Groupby on multiple fields using DQL

What I want to do

I want to groupby nodes using multiple fields. Let’s consider the following schema as an example

enum StatusType {
  NOT_REGISTERED
  REGISTERED
}
type User {
  id: ID!
  mobilePhoneNumber: String! @id @search(by: [exact, regexp])
  userStatusHistory: [UserStatus] @hasInverse(field: user)
}
type UserStatus {
  id: ID!
  user: User @hasInverse(field: userStatusHistory)
  type: StatusType! @search
  time: DateTime! @search
}

I want to get unique user count for each user status on each day. Essentially, a groupby clause on (User.id, UserStatus.type, UserStatus.time)

Date     User    Status    Count
2022-09-13  0x1  UNREGISTERED    10
2022-09-13  0x1  REGISTERED    20
2022-09-14  0x2  UNREGISTERED    03
2022-09-14  0x1  REGISTERED    30

What I did

I’m querying all the nodes for UserStatus and applying groupby aggregations on application level.

Dgraph metadata

dgraph version
[
  {
    "instance": "alpha",
    "address": "localhost:7080",
    "status": "healthy",
    "group": "1",
    "version": "v21.03.0",
    "uptime": 31252,
    "lastEcho": 1663099970,
    "ongoing": [
      "opRollup"
    ],
    "max_assigned": 1190020
  }
]

What you have tried?

groupby is great in edges, for value edges you gonna have a bad time to use in GraphQL side. And the response will need some cleaning.

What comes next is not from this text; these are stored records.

formula; method; electron Schottky barrier [eV]
rhombohedral oxyfluoride-structured YOF(0001)–Tl(0001) interface; ML-r2SCAN+rVV10 with HSE06 band edges; 2.44
BaO-ended cubic perovskite-structured BaTiO3(001)–Au(111) interface; ML-r2SCAN+rVV10 with HSE06 band edges; 2.56
sinoite-structured Si2N2O(010)–Re(0001) interface; ML-r2SCAN+rVV10 with HSE06 band edges; 4.10
antifluorite-structured Li2O(111)–Cu(001) interface; ML-r2SCAN+rVV10 with HSE06 band edges; 4.61
lithiophosphate-structured Li3PO4(110)–Ir(111) interface; ML-r2SCAN+rVV10 with HSE06 band edges; 5.14
Li-ended γ-LiAlO2-structured LiAlO2(101)–TiAl(101) interface; ML-r2SCAN+rVV10 with HSE06 band edges; 1.84
cubic perovskite-structured KTaO3(110)–RuAl(110) interface; ML-r2SCAN+rVV10 with HSE06 band edges; -0.21
calcite-structured MgCO3(10−14)–Na(110) interface; ML-r2SCAN+rVV10 with HSE06 band edges; 1.29
HfO2(100) (polar orthorhombic hafnia type)–Pd(001) interface; ML-r2SCAN+rVV10 with HSE06 band edges; 2.47
fluorite-structured SrF2(110)–Ni(111) interface; ML-r2SCAN+rVV10 with HSE06 band edges; 3.96
zircon-structured HfSiO4(100)–Cu(001) interface; ML-r2SCAN+rVV10 with HSE06 band edges; 2.54
rock salt-structured NaF(110)–W(110) interface; ML-r2SCAN+rVV10 with HSE06 band edges; 2.53
fluorite-structured SrF2(110)–CuAu(101) interface; ML-r2SCAN+rVV10 with HSE06 band edges; 4.39
ZrO2-ended cubic perovskite-structured BaZrO3(001)–Cd(0001) interface; ML-r2SCAN+rVV10 with HSE06 band edges; 1.56
β-YF3-structured YF3(111)–Pb(111) interface; ML-r2SCAN+rVV10 with HSE06 band edges; 4.00
fluorite-structured BaF2(111)–Ir(001) interface; ML-r2SCAN+rVV10 with HSE06 band edges; 4.16
Sb(0001) on LiTaO3(10−10) (lithium niobate structure); ML-r2SCAN+rVV10 with HSE06 band edges; 1.78
cubic perovskite-structured KTaO3(110)–Cu(001) interface; ML-r2SCAN+rVV10 with HSE06 band edges; -0.38
CuZn(110) on TiO2-ended BaTiO3(001) (cubic perovskite structure); ML-r2SCAN+rVV10 with HSE06 band edges; 0.04
delafossite-structured CuAlO2(01−12)–Pt(001) interface; ML-r2SCAN+rVV10 with HSE06 band edges; 2.23
Cu3Au(111) on BaWO4(101) (scheelite structure); ML-r2SCAN+rVV10 with HSE06 band edges; 3.02
HfO2(001) (tetragonal zirconia type)–Co(0001) interface; ML-r2SCAN+rVV10 with HSE06 band edges; 1.94
Cu(001) on SrO(001) (rock salt structure); ML-r2SCAN+rVV10 with HSE06 band edges; 2.20
Ca(001) on NaCl(110) (rock salt structure); ML-r2SCAN+rVV10 with HSE06 band edges; 0.95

query queryUserStatusAggregation($eventFilter: string, $startTime: string, $endTime: string) {	
            filteredStatuses as var(func: type(UserStatus))
                @cascade(UserStatus.event)
                @filter(between(UserStatus.time, $startTime, $endTime))
            {
                UserStatus.event @filter(uid($eventFilter)) {
                    uid
                }
            }

            queryUserUserStatusAggregation(func: uid(filteredStatuses))
                @groupby(key: UserStatus.type)
            {
                count(uid)
            }
        }

Response

{
  "data": {
    "queryUserStatusAggregation": [
      {
        "@groupby": [
          {
            "key": "UNREGISTERED",
            "count": 2
          },
          {
            "key": "REGISTERED",
            "count": 3
          }
        ]
      }
    ]
  }
}

The above query works fine but I want to groupby multiple fields

@groupby(key: [UserStatus.type, UserStatus.time, User.id])

Also, I’m curious about

  1. How can I extract the Date from the DateTime field just like we do in SQL using Extract function and then use it inside the groupby
  2. How can we convert the timezone at runtime while querying the data.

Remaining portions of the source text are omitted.